In poor countries, where regulation is lax, the picture gets really ugly. Gold mines and their waste have poisoned rivers in Guyana, destroyed rainforest in Papua New Guinea and forced the evacuation of villages in the Philippines. In West Africa, thousands of children dig for gold under harsh conditions.

According to the UN, a fifth of the world's supply is scratched out of the ground by desperately poor miners working for subsistence-level wages.

How "Love, Earth" works

Wal-Mart wants to avoid the taint of such practices. To do so, it has to know where its gold originated. This is no easy feat because gold is mined in more than 60 countries, and the industry that supplies the metal to retailers is highly fragmented, with dozens of refineries buying gold from mines across the globe and often melting it all together before shipping it off to banks or manufacturers. Refiners and banks that sell precious metals often don’t know which mine, or even which country, produced their gold.

"There are many impermeable membranes in the supply chain for gold jewelry," explains Assheton Carter, an expert who advised Wal-Mart while working for Conservation International. "You don't know if your gold comes from a responsible company like Rio Tinto or Newmont, or from a child laborer in Sierra Leone."
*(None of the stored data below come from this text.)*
SnSi5 (P31m, #157) by DFT (PBE) => lattice constant a 6.903 Å, lattice constant c 6.595 Å, density 3.162 g/cm³, mean distance to the nearest neighbour 2.402 Å
Rb6BiAs (P4/mmm, #123), at 6 GPa by DFT (PBEsol) => theoretical smallest direct gap 0.805 eV
GaSbTe3 (Immm, #71), at 4 GPa by DFT (PBE) (remark: doubtful) => density of states within about 0.2 eV of the Fermi level 0.344 states/eV per atom
HfN (hafnium mononitride) (P6_3/mmc, #194) by DFT (PBEsol) => density of states within about 0.2 eV of the Fermi level 0.256 states/eV per atom
Pt8Ge3Si (P-6m2, #187) by DFT (PBEsol) => formation energy -0.32 eV per atom
Hf2GeSiO8 (I-4, #82), -2% biaxial strain in the (100) plane by DFT (PBE) (remark: doubtful) => hole mass (harmonic mean over directions) 1.341 m_e, energy relative to the unstrained cell 9.822 meV/atom
WS2 (tungsten disulphide), 2D sheet, -0.75% uniaxial strain in its plane, at right angles to a shortest lattice vector by MACE-MPA-0 (machine-learned potential) => energy relative to the unstrained cell 0.412 meV/atom, uniaxial stress, positive in tension -0.582 N/m
InGaPAs (R3m), -1% biaxial strain in the (0001) plane by DFT (PBE) (remark: without LO-TO splitting) => highest zone-center phonon frequency 328 cm⁻¹
InGa2AsSb2 (Cm, #8), +2.4% uniaxial strain along [100], other dimensions held by MACE-MPA-0+D3(BJ) (machine-learned potential) => energy relative to the unstrained cell 4.723 meV/atom, uniaxial stress, positive in tension 2.162 GPa
Mg2SSe (P-4m2, #115), +1% biaxial strain in the (001) plane by HSE06 hybrid DFT => theoretical band gap 3.84 eV
wurtzite indium(III) phosphide by GFN1-xTB (tight binding) => shear modulus (Hill average) 25.51 GPa, Young's modulus (Hill average) 68.01 GPa, elastic constant C11 103.5 GPa, elastic constant C12 52.01 GPa, elastic constant C13 43.25 GPa, elastic constant C33 126.8 GPa [expt.: InP (F-43m): Young's modulus = 89 GPa; InP (zincblende, F-43m): shear modulus = 36.5 GPa (isotropic polycrystal average)]
HgCd2S2Se (P3m1, #156) by DFT (PBEsol) => lowest optical phonon at the zone centre (negative if imaginary) 27.29 cm⁻¹
Li2MgZrO4 (I-4m2, #119) by PET-MAD-S 1.6 (machine-learned potential) (remark: without LO-TO splitting) => highest zone-center phonon frequency 545 cm⁻¹
double perovskite Ba2CaTeO6, at 12 GPa by DFT (PBE) => static dielectric constant 15.4
MgZnSn2O6 (R3, #146) by PBE+D3 => volume 11.8 Å³ per atom
Ir3Ni3Cd8 (C2/m, #12), +2.4% biaxial strain in the (010) plane by DFT (PBE) => longest distance from Ni to its first shell of neighbours 3.184 Å, strain normal to the (010) plane -2.639 %
Ti3W3C5 (Cm, #8), +2.4% biaxial strain in the (001) plane, other dimensions held by optB88-vdW => density of states within about 0.4 eV of the Fermi level 0.385 states/eV per atom
ScInSi2O7 (C2), +3% uniaxial strain along [010] by DFT (PBE) => theoretical band gap 3.33 eV
V2Se3Te, 2D sheet by r2SCAN meta-GGA (remark: doubtful) => electron affinity 4.90 eV
HfSTe, 2D sheet, +2.25% biaxial strain in its plane by DFT (PBE) (remark: doubtful) => electron affinity 5.22 eV
TaW2Mo3 (Pm, #6) by PET-MAD-S 1.6 (machine-learned potential) => lowest optical phonon at the zone centre (negative if imaginary) 104.4 cm⁻¹
K2VNbO6 (P4/mmm, #123), at 10 GPa by DFT (PBEsol) => lattice constant a 3.844 Å, lattice constant c 7.626 Å, density 4.687 g/cm³, mean distance to the nearest neighbour 2.042 Å, mean distance from the V site to its 6 nearest neighbours 1.893 Å
zinc-blende boron phosphide, -1.5% uniaxial strain along [111] by r2SCAN meta-GGA => energy relative to the unstrained cell 3.583 meV/atom, uniaxial stress, positive in tension -6.623 GPa
trigonal LN by DFT (PBE) => volume 10.9 Å³ per atom [expt.: volume = 10.61 Å³/atom (293 K, diffraction)]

CoNb₂Ru₅Ta₂ (Cm) was studied in DFT-HSE06, where its average DOS within approximately ±0.4 eV of the Fermi level equals 0.304 states/eV per atom. Within DFT-r2SCAN, ordered SnMoS₃.₅Te₀.₅ (Cm) is found to have a unit-cell parameter a of 12.88 angstrom, a cell parameter along the b axis of 6.991 angstrom and a lattice constant c of 7.527 angstrom. Within r²SCAN+D3(BJ)-ATM, CaCu3Sn4O12 (Im-3) is found to have a largest atomic spin magnetic moment of 0.675 μ_B. Within DFT-PBEsol, a neutral scandium vacancy (site 2 of 2) in C₂Sc₄SeSn (P-6m2) (32-atom simulation cell) is found to have an average DOS within approximately ±0.4 eV of the Fermi level of 0.320 states/eV per atom. Within r²SCAN+SOC, Mo₈W (I4/mmm) is found to have a calculated bandgap of 0.00 eV. A neutral native aluminum interstitial in Al₂C₄Mo₃Nb₃ (P3m1) (48-atom simulation cell, with respect to the elemental phases) was studied in optB88-vdW (remark: doubtful: it includes the strain energy of another functional's geometry), where its ΔE_f equals 2.36 eV. The (100) surface of RuNiCuAl2 (I4mm) (8.9 Å film) was studied in DFT (LDA), where its average DOS within approximately ±0.2 eV of the Fermi level equals 0.535 states/eV per atom. A neutral O vacancy in SrRuO3 (R-3c) (30-atom cell) was studied in DFT-PBEsol (remark: doubtful), where its average DOS within approximately ±0.4 eV of the Fermi level equals 0.652 states/eV per atom, its spin polarization near the Fermi level equals -1.84 %, its total spin moment m_s of the cell equals 2.843 μ_B and its largest atomic spin magnetic moment equals 0.755 μ_B.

DFT results

crystal & symmetry & system & functional & shortest N–Sn interatomic distance [angstrom] & radial force constant of the shortest N–Sn pair [eV/Å²] & d(N–Sn) for the 2nd–3rd nearest Sn atoms [angstrom] & radial force constant k$_r$ between N and each of the 2nd to 3rd closest neighbouring Sn atoms [eV/Å²] & shortest N–O interatomic distance [angstrom] & radial force constant of the shortest N–O pair [eV/Å²] \\
\hline
rutile tin dioxide & P4$_2$/mnm, tetragonal & nitrogen atom occupying an oxygen lattice site, charge -1 & r²SCAN & 2.00 & 14.9 & 2.02 & 14.0 & 2.67 & 4.7 \\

Calculated properties

Task: estimate the HSE06 on r2SCAN geometries result for an In atom (neighbours O at 2.03, 2.09, 2.14, 2.19 and 2.34 Å; H at 2.29 Å; nearest metal Ga at 2.99 Å; 2.29 Å from the defect) at interstitial H (charge 0; as H on metal; nearest metals In at 2.3 Å, Ga at 3.1 Å, In at 3.1 Å, Zn at 3.2 Å and In at 3.2 Å) in low-density a-InGaZnO₄ (ρ = 5.24 g/cm³) (remark: a learned potential made the glass; this form is never the stable one in HSE06).
Answer: net s spin on the atom (in its PAW sphere) -0.008 electrons, net p spin on the atom (in its PAW sphere) 0.001 electrons and net d spin on the atom (in its PAW sphere) 0.011 electrons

{"formula": "HoCoPdSn₃", "sg": "Pbcm", "xc": "GGA-PBE", "a-axis lattice constant [Å]": 13.15, "b [Å]": 6.327, "cell length c [Å]": 6.066}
Calculated properties

Compound; Symmetry; Case; Method; Result
tetragonal ordered AlAs0.5P0.5; #115; -; DFT (PBE); "highest Gamma-point phonon wavenumber of the calculated cell 409.8 cm⁻¹; alloy formation enthalpy from the F-43m parent compounds AlP and AlAs 8.275 meV per atom"
trigonal VWS2Te2; #156; -; DFT-LDA; "near-Fermi-level density of states (DOS, window half-width ≈ 0.4 eV) 0.409 states/eV per atom; spin polarisation near the Fermi level -16.87 %; maximum spin magnetic moment on a single atom 0.552 μ_B"
Ta3Te4S2; -; 2D sheet; PET-MAD-S 1.6 (machine-learned potential); E_f -0.66 eV/atom
(010) MnP-type palladium monosilicide surface; -; t_film = 5.2 Å; DFT (PBE); workfunction 4.58 eV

First-principles data

At the r²SCAN level, tetragonal CaRhCoP2 (space group #119) (under 12 GPa) shows a cell volume per atom of 13.8 Å3/atom.
At the GGA-PBEsol level, tetragonal GdPt3Ge (space group #99) shows a formation enthalpy of -0.91 eV atom⁻¹.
Simulation summary

compound, symmetry, case, method, average DOS within approximately ±0.2 eV of the Fermi level [states/eV per atom]
Sc2ZrAs2S2, Pmmm, "+3% biaxial strain in the (010) plane, other dimensions held", rSCAN, 0.387
TaW2Mo2C5, P3m1, -, r2SCAN, 0.263
Si4C, C2/m, -, PBE, 0.073
ZrTe2, -, nanosheet, r2SCAN, 0.232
1. Bi2 O7 Sr2 (No. 74), +1% biaxial strain parallel to (010), zero out-of-plane strain: HSE06 calculated band gap 1.72 eV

Computed values

[optB88-vdW//rev-vdW-DF2] surface reaction MoO2Br2* + Al* ⟶ MoO2Br* + AlBr* on the Mo(110) slab (remark: this method puts whole depositions too far uphill): reaction energy (each species adsorbed separately) = 0.25 eV
[optB88-vdW//rev-vdW-DF2] Ni(CH3C(O)CHC(CH2)O)(acac) adsorbed on Ni/Si-terminated NiSi(111), acac: acetylacetonate (remark: the same calculation in rev-vdW-DF2 missed its lab check; close to its periodic image, so may depend on the cell's size): formation energy (against Ni(s), CH4(g), H2O(g) and H2(g)) = 7.00 eV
RuCu (I41/amd) / PBEsol / lowest optical phonon frequency at Γ (imaginary shown as negative): 176.8 cm-1 / ρph(300 K) in the ab plane: 20.02 uOhm cm / phonon-induced electrical resistivity in the c direction at 300 K: 31.06 uOhm cm / e-ph coupling constant: 0.575 / electron MFP at 300 K: 3.237 nm
In4SnO8 (C2/m), -2.4% uniaxial strain along [001], other dimensions held / PBEsol / ΔE vs. the undeformed cell: 4.530 meV atom⁻¹ / σ (uniaxial, tension positive): -4.150 GPa
diindium trisulfide (No. 12) / M08-HX / calculated minimum vertical band gap: 4.327 eV; vs lab value: In2S3 (β, I41/amd): smallest direct gap = 2.03 eV (300 K, optical)
Ba2Ca4HfO8 (I4/mmm) / HSE06 (remark: doubtful: the cell and its end members may not have kept one structure) / mixing energy relative to Ba6HfO8 and Ca6HfO8 in the Fm-3m structure: 139.8 meV atom⁻¹
L10 PtCo, ε_[110] = -1.2%, uniaxial / BEEF-vdW (remark: without LO-TO splitting) / maximum zone-center phonon frequency (no LO-TO splitting): 206 cm-1
AlLi2BaS4 (No. 23), in the BaAg2AlS4 lattice / PBEsol / D(E) averaged from about 0.2 eV below to about 0.2 eV above EF: 0.948 states/eV per atom
HfCuIn (P63mc) / PBEsol / D(E) averaged from about 0.2 eV below to about 0.2 eV above EF: 0.270 states/eV per atom
Ti3P4 (Pnma) / r2SCAN / D(E) averaged from about 0.4 eV below to about 0.4 eV above EF: 0.422 states/eV per atom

At the r2SCAN+rVV10 level, Be2GeTe4 (P-42c) shows a modulus of rigidity (G) of 28 GPa and a Young's modulus E of 70 GPa.
According to r2SCAN+rVV10, RbCuTe (P63/mmc) has a bulk modulus B of 34 GPa.
At the r2SCAN+rVV10 level, a P4O6(102) slab (P21/m) shows a surface energy γ of 0.1 J/m².
According to HSE, BaMg3Ga2Ge2O10Cl2 (P-1) has a HSE06 minimum same-k energy spacing from the lowest conduction band to the next near the conduction band minimum (up to 5 eV) of 2.13 eV.
According to r²SCAN, the molybdenum rhodium silicide MoRhSi2 (P21) has a density of 7.71 g/cm^3, a ΔE vs. competing phases of 113 meV per atom, a crystal binding energy relative to isolated atoms of 5.63 eV atom⁻¹ and a DOS at EF of 0.66 per eV per atom.
According to r²SCAN, the copper vanadium molybdenum sulfide CuVMo3S8 (R3m) has a maximum on-site magnetic moment of 1.53 μ_B, a net magnetization of 0.10 T and an energetic preference for ferromagnetism over the lowest-lying alternative ordering of 4 meV per magnetic atom.
According to r²SCAN, a (211) slab of V-Ni-Rh compound V5NiRh2 (P-4m2) has a surface energy γ of 2.6 J/m².
According to r²SCAN, the hafnium vanadium nitride HfV2N3 (C2/m) has a cell volume per atom of 10 Å3/atom.
At the G₀W₀@r2SCAN level, Li2Si4O9 (Pmc21) shows a theoretical G0W0 band gap of 9.12 eV.
According to r²SCAN, Ba3Ru2O9 (Cmcm) has an enthalpy of formation of -2.0 eV atom⁻¹.
At the r²SCAN level, the potassium scandium iridium germanide KScIr5Ge2 (P4/mmm) shows a weighted surface energy γ̄ (Wulff shape) of 0.81 J/m², a surface area fraction of the dominant form on the equilibrium crystal shape of 64 %, a flatness of the Wulff construction of 3.71, an elongation ratio of the Wulff shape of 1, a sphericity of the equilibrium crystal shape of 0.71 and a ΔEf (5 nm particle) of -0.271 eV atom⁻¹.
At the r2SCAN+rVV10 level, Ag at an interstitial site (Ag_i) in magnesium tin selenide MgSn2Se5 (P2/c) shows a change in total magnetic moment of the cell on adding one Ag atom of 0.00 μ_B.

Computed values

1. Al3NPAs (space group P3m1), under uniaxial strain of +2% in the [1-100] direction, other dimensions fixed: r²SCAN strain energy per atom 2.753 meV per atom, applied uniaxial stress (σ > 0 for tension) 2.254 GPa
2. HgZn7S6Te2 (space group P3m1), +3% biaxial strain in the (0001) plane, other dimensions held: Stillinger-Weber (force field) strain energy per atom 30.20 meV per atom, direction-averaged in-plane stress σ_ip (positive for tension) 6.459 GPa
3. GaBr2I (space group P63/mmc), -0.5% biaxial strain in the (11-20) plane: LDA (remark: doubtful: it relaxed to a cell whose proportions differ from the given one's by over 8%) strain energy per atom 0.169 meV per atom, direction-averaged in-plane stress σ_ip (positive for tension) -0.143 GPa
4. Ga2Te5 (space group I4/m), ε_biax = -2.4% in the (001) plane: r²SCAN strain energy per atom 5.230 meV per atom, direction-averaged in-plane stress σ_ip (positive for tension) -1.097 GPa
5. NiRh3Ca2 (space group R-3m), uniaxial strain ε = +1% along [1-100]: PET-OMat-S (machine-learned potential) strain energy per atom 0.762 meV per atom, applied uniaxial stress (σ > 0 for tension) 1.425 GPa
6. NaSrAlH6 (space group F-43m), +4.5% shear strain between [001] and [110]: r²SCAN strain energy per atom 1.873 meV per atom, shear component of the stress tensor 1.185 GPa
7. Zn3CuTe4 (space group P-43m), +2% biaxial (110) strain at constant perpendicular cell length: HSE06 strain energy per atom 7.312 meV per atom, direction-averaged in-plane stress σ_ip (positive for tension) 1.958 GPa
8. TiSrO3 (space group R-3), +3% biaxial (10-10) strain at constant perpendicular cell length: PET-OMAD-S+D3(BJ) (machine-learned potential) strain energy per atom 18.68 meV per atom, direction-averaged in-plane stress σ_ip (positive for tension) 7.444 GPa
9. ordered In0.75Al0.25N (space group P-43m), ε_biax = +2% in the (001) plane: GFN1-xTB (tight binding) strain energy per atom 4.096 meV per atom, direction-averaged in-plane stress σ_ip (positive for tension) 2.058 GPa
10. Ti3Si4C7 (space group R3m), +2% biaxial strain in the (10-10) plane: PET-OMat-S (machine-learned potential) strain energy per atom 11.10 meV per atom, direction-averaged in-plane stress σ_ip (positive for tension) 7.369 GPa
11. rhombohedral NbKO3, uniaxial strain ε = -0.75% along [1-100]: GGA-PBEsol strain energy per atom 0.311 meV per atom, applied uniaxial stress (σ > 0 for tension) -0.940 GPa
12. MgSiO3 post-perovskite (space group Cmcm), +1% uniaxial strain along [010]: GGA-PBEsol strain energy per atom 0.964 meV per atom, applied uniaxial stress (σ > 0 for tension) 3.771 GPa
13. ordered BaSn0.5Ge0.5 (space group Amm2), ε_biax = +2.25% in the (001) plane: MACE-MPA-0 (machine-learned potential) strain energy per atom 7.577 meV per atom, direction-averaged in-plane stress σ_ip (positive for tension) 1.431 GPa
14. CuBa2O2F (space group R-3m), ε_biax = +2% in the (0001) plane: SevenNet-l3i5 (machine-learned potential) strain energy per atom 3.072 meV per atom, direction-averaged in-plane stress σ_ip (positive for tension) 1.046 GPa
15. ordered BeSe0.5Te0.5 (space group I-42d), ε_biax = +1.5% in the (100) plane: GGA-PBEsol strain energy per atom 3.215 meV per atom, direction-averaged in-plane stress σ_ip (positive for tension) 1.740 GPa
16. beta-SeO2, ε_biax = -1.6% in the (001) plane: optB88-vdW strain energy per atom 2.029 meV per atom, direction-averaged in-plane stress σ_ip (positive for tension) -1.293 GPa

* La2AlGaO6 in R-3: HSE06 hybrid DFT energy of formation -3.12 eV per atom
* Ti2N2O in Cmc2_1: DFT (PBEsol) (remark: doubtful) hole mass (harmonic mean over directions) 1.929 m_e
* HfPtNiGa in P-6m2: DFT-LDA volume 15.1 Å³ per atom
* Au3NbSe2STe in Cm: HSE06 hybrid DFT density 7.331 g/cm³, mean distance to the nearest neighbour 2.474 Å, lattice constant a 8.600 Å, lattice constant b 8.659 Å, lattice constant c 6.105 Å, β of the conventional cell 93.63 °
DFT results

Task: estimate the r2SCAN+rVV10 result for ScPaTe4 (C2/m, No. 12).
Answer: hole density of states mass 1.2 m_e, effective density of valence states at 300 K 3.3e+19 per cm³ and distance to the next valence band 0.31 eV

{"compound": "WMoTa₂S₃Se₅", "space_group": "No. 8", "method": "vdW-DF-C09", "remark": "doubtful: it includes the strain energy of another functional's geometry", "alloy formation enthalpy from the Cm parent compounds Ta₂Mo₂S₃Se₅ and Ta₂W₂S₃Se₅ [meV atom⁻¹]": 0.098}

Pb3CdSe2S2 (R3m), 2 + 2 superlattice
functional: PBE0
calculated E_gap: 1.48 eV

BiSbSe₂Te, nanosheet, bilayer, 0° twist, Se atop Te
functional: revPBE+D3(BJ)
calculated E_gap: 0.60 eV

hexagonal Ta₆BSi₂ (No. 189)
functional: PET-OMAD-S (machine-learned potential)
bulk modulus: 205 GPa

Sb2Se2Te, sheet, two layers, turned 180°, Se over Sb
functional: PBE+D3(BJ)
binding energy per unit area between the two layers: 0.415 J/m²

PdPtTe2Se2 (P3m1), 1 + 1 superlattice
functional: SevenNet-l3i5 (machine-learned potential)
remark: doubtful: it relaxed to a cell whose proportions differ from the given one's by over 8%
average volume per atom: 24.2 Å³/atom

Zn2TeS (P-4m2)
functional: HSE06@PBE
calculated E_gap: 1.71 eV
measured: ZnS0.5Te0.5 (alloy): band gap = 2.36 eV

ordered In₀.₅Ga₀.₅S, nanosheet, 180°-twisted bilayer, S-on-S stacking
functional: PBE+D3(BJ)
calculated lowest direct band-gap energy E_dir: 1.704 eV

HfZrH4 (R-3m)
functional: PET-MAD-S 1.6 (machine-learned potential)
bulk modulus: 105 GPa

Wal-Mart decided to work closely with two companies: Kennecott, a unit of Rio Tinto, which operates a mine in Bingham Canyon, Utah, and Newmont Mining, which operates mines in Nevada. (Environmental activists in Nevada quarrel with the choice of Newmont because its mines, like all gold mines, generate air and water pollution.)

Because Wal-Mart does not make its own jewelry, the company needed a way to track the gold from Kennecott and Newmont through its supply chain. It turned for help to the Richline Group, which manufactures gold jewelry for Wal-Mart and other retailers, and to a startup company called Historic Futures in Gloucestershire, England, that specializes in supply-chain traceability. Historic Futures built a web-based system to track serial numbers etched on bullion from the mine to the refinery to the manufacturer to Wal-Mart.

In 2008, Wal-Mart launched the new line of jewelry dubbed "Love, Earth," which went on sale at Wal-Mart and Sam's Club. The launch marks the first time a mass-market jeweler has opened up its supply chain. Consumers can now go to a website to trace their gold bracelet or necklace to its origins.

While Wal-Mart says it eventually wants all of its gold, silver and diamonds to be sourced from mines that meet its standards, it has set a modest target of buying just 10% from these sources by 2010. As more companies embrace traceability, consumers will be able to use their buying power to reward those that act responsibly and avoid those that don't.

A first step

"Love, Earth" is still controversial. According to a statement by Earthworks (which helped develop the "Love, Earth" standards), "We do not yet see any sources of gold from large-scale operations that are independently labeled by a third-party as fully 'responsible.'" But Earthworks also noted, "This is an important step in the process of making jewelry supply chains more socially and environmentally responsible."